In the absence of a “catastrophic health development,” Rumer, who heads the Russia and Eurasia Program at the Carnegie Endowment for International Peace and advocates support for Russian exiles and émigrés, as well as those dissidents who have chosen not to flee the country.

“It’s in our interests to see Russia transform itself, and these people could play a positive role in that,” he said.

Cold War efforts to harness Russian exiles resulted in a range of schemes, including the creation in the 1960s of a CIA front group, the Central Organization of Postwar Émigrés, to “exploit evolutionary changes in the USSR favorable to United States policy objectives.”

The émigré group distributed anti-Communist propaganda, made contacts with Soviet citizens traveling abroad and, between July 1959 and March 1960, used those hot-air balloons to drop up to 15 million propaganda leaflets per month on Soviet Army positions in East Germany.

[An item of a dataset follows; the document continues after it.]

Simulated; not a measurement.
{"formula": "PdP2S6", "space_group": "C2", "property": "large polarons", "method": {"name": "r²SCAN+rVV10, by Fröhlich's model and Feynman's solution of it, from the band masses, the Born charges and the vibrations at Γ, with the response to a field in r²SCAN", "program": "dft", "known_error": "In our tests on six simple semiconductors and halides, the electrons' coupling lay within 20% of the value that follows from measurements in five (listed by Devreese, arXiv:cond-mat/0004497) and was half of it in CuCl (whose measured phonon we took from memory), and holes, edges of d or f bands and compounds of Pb, Bi or Po weren't tested."}, "notes": ["Masses are in electron masses, at the polar phonons' energy from each band edge, and α is the Fröhlich coupling. The model leaves out short-range forces, which can trap a carrier whatever its α.", "Here k is in the reciprocal vectors of the cell that is given."], "caution": "Some of these results are doubtful; see the notes after them.", "structure": {"cell": {"a": 5.796, "b": 10.041, "c": 6.71, "beta": 106.09}, "sites": [["Pd", "2a", 0, 0, 0], ["P", "4c", 0.0541, 0.6668, 0.1678], ["S", "4c", 0.2357, 0.8402, 0.2465], ["S", "4c", 0.2389, 0.1591, 0.244], ["S", "4c", 0.2406, 0.0012, 0.7556]], "relaxed_in": "r²SCAN+rVV10", "starting_structure": "a calculated one from the Alexandria database"}, "values": {"electron_frohlich_coupling": 0.156, "electron_polaron_binding_meV": 5.5, "electron_polaron_mass_m_e": 0.67, "hole_frohlich_coupling": 0.201, "hole_polaron_binding_meV": 7.1, "hole_polaron_mass_m_e": 1.1, "mean_longitudinal_polar_phonon_meV": 36}, "ground_state": {"method": "r²SCAN+rVV10", "program": "dft", "energy_above_hull_meV_per_atom": 48, "magnetic_order": "none"}, "notes_on_the_results": {"notes": ["ε∞ is 10.94 and ε₀ is 12.3, and 1/ε∞ − 1/ε₀, as a mean over directions, is 0.00914. The longitudinal polar modes that screen most lie between 13 and 74 meV. One mean stands for them only roughly.", "Electrons, at a point near k = (0.33, 0.01, −0.24): the conductivity mass is 0.65, and α uses ⟨√m⟩² = 0.70. Summed over the polar modes, α is 0.16, and with a mean phonon of 36 meV the length √(ħ/2mω) is 12.4 Å. The polaron is bound by 5.5 meV, and its mass is 0.67. With the band's anisotropy, the coupling is taken to add to the polaron's mass as α = 0.17 would in a round band. Another valley at a point near k = (0.05, 0.62, −0.51), 0.07 eV further from the gap, is left out.", "Holes, at a point near k = (0.31, 1, 0.15): the conductivity mass is 1.0, and α uses ⟨√m⟩² = 1.2. Summed over the polar modes, α is 0.20, and with a mean phonon of 35 meV the length √(ħ/2mω) is 9.4 Å. The polaron is bound by 7.1 meV, and its mass is 1.1. With the band's anisotropy, the coupling is taken to add to the polaron's mass as α = 0.24 would in a round band. By direction and band, the masses run from about 0.70 to 5.2 or more, so one mass stands for them only roughly.", "With so narrow a calculated gap, ε∞ and a light band's mass can be far off, and the polarons' values with them.", "The remaining notes are on the crystal's structure and ground state.", "At its size, the gap in r²SCAN+rVV10 is typically 20 to 40% too narrow, by our tests, and can be under half the real one."]}, "run_times": {"this_property": ["r²SCAN+rVV10 finite-difference Γ-point phonons with their ground state (9 atoms, 108 k-points): 2.6 min on 16 vCPUs (Intel Xeon).", "r²SCAN DFPT permittivity and Born charges with their ground state (9 atoms, 108 k-points, further k-points of its own for the field's response): 36 s on 16 vCPUs (Intel Xeon).", "r²SCAN+rVV10 single point with band energies, 2 runs (9 atoms, 108 k-points): 17 s (bands at 197 k-points) and 18 s (bands at 393 k-points) on 16 vCPUs (Intel Xeon).", "r²SCAN+rVV10 single point with band energies, 8 runs (9 atoms, 108 k-points): from 9 s (bands at 1 k-point) to 15 s (bands at 10 k-points) on 4 vCPUs (Intel Xeon), summing to 97 s.", "Together these used 68 vCPU-minutes."]}}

“Maybe they made some marginal difference, but don’t forget that, in a large portion of East Germany, you could actually watch West German television,” Rumer said. “It’s not like you needed a lot of balloons and leaflets to stay informed.”

Another concern in the current standoff with Russia is coming up with countermeasures that don’t end up falling afoul of the Kremlin’s protocol for the use of nuclear weapons, which permits their use when faced with an “existential” threat to the state.

“My concern is that it’s not exactly clear what (western) strategy is,” said Tromly. “When Biden made that slip — ‘how can Putin stay in power?’ — was it a slip? Some people think that it was deliberate signaling.”

Weiner, the author of “Legacy of Ashes: The History of the CIA,” has no such suspicions. He does not believe Washington is advocating regime change in Russia. But the West is engaged on a battlefield much larger than just the borders of Ukraine, he said.

“This is not simply a military conflict. This is a war between autocracy and democracy,” Weiner said. “If the autocrats win this battle, it will be a significant blow to the fate of democracy around the world.”

The information war may indeed be well underway, but it is being waged with a tricky arsenal of weapons — some of them quite dirty, their effectiveness not at all guaranteed.

Lomas, the British intelligence expert, hearkened back to the words of a government auditor who reviewed the Information Research Department’s propaganda program in the late 1970s, shortly before the controversial unit was exposed to the public and then shut down.

“Propaganda is like manure being put on plants,” the auditor is said to have concluded. “We know to some extent that it has an influence, but we don’t know the exact amount.”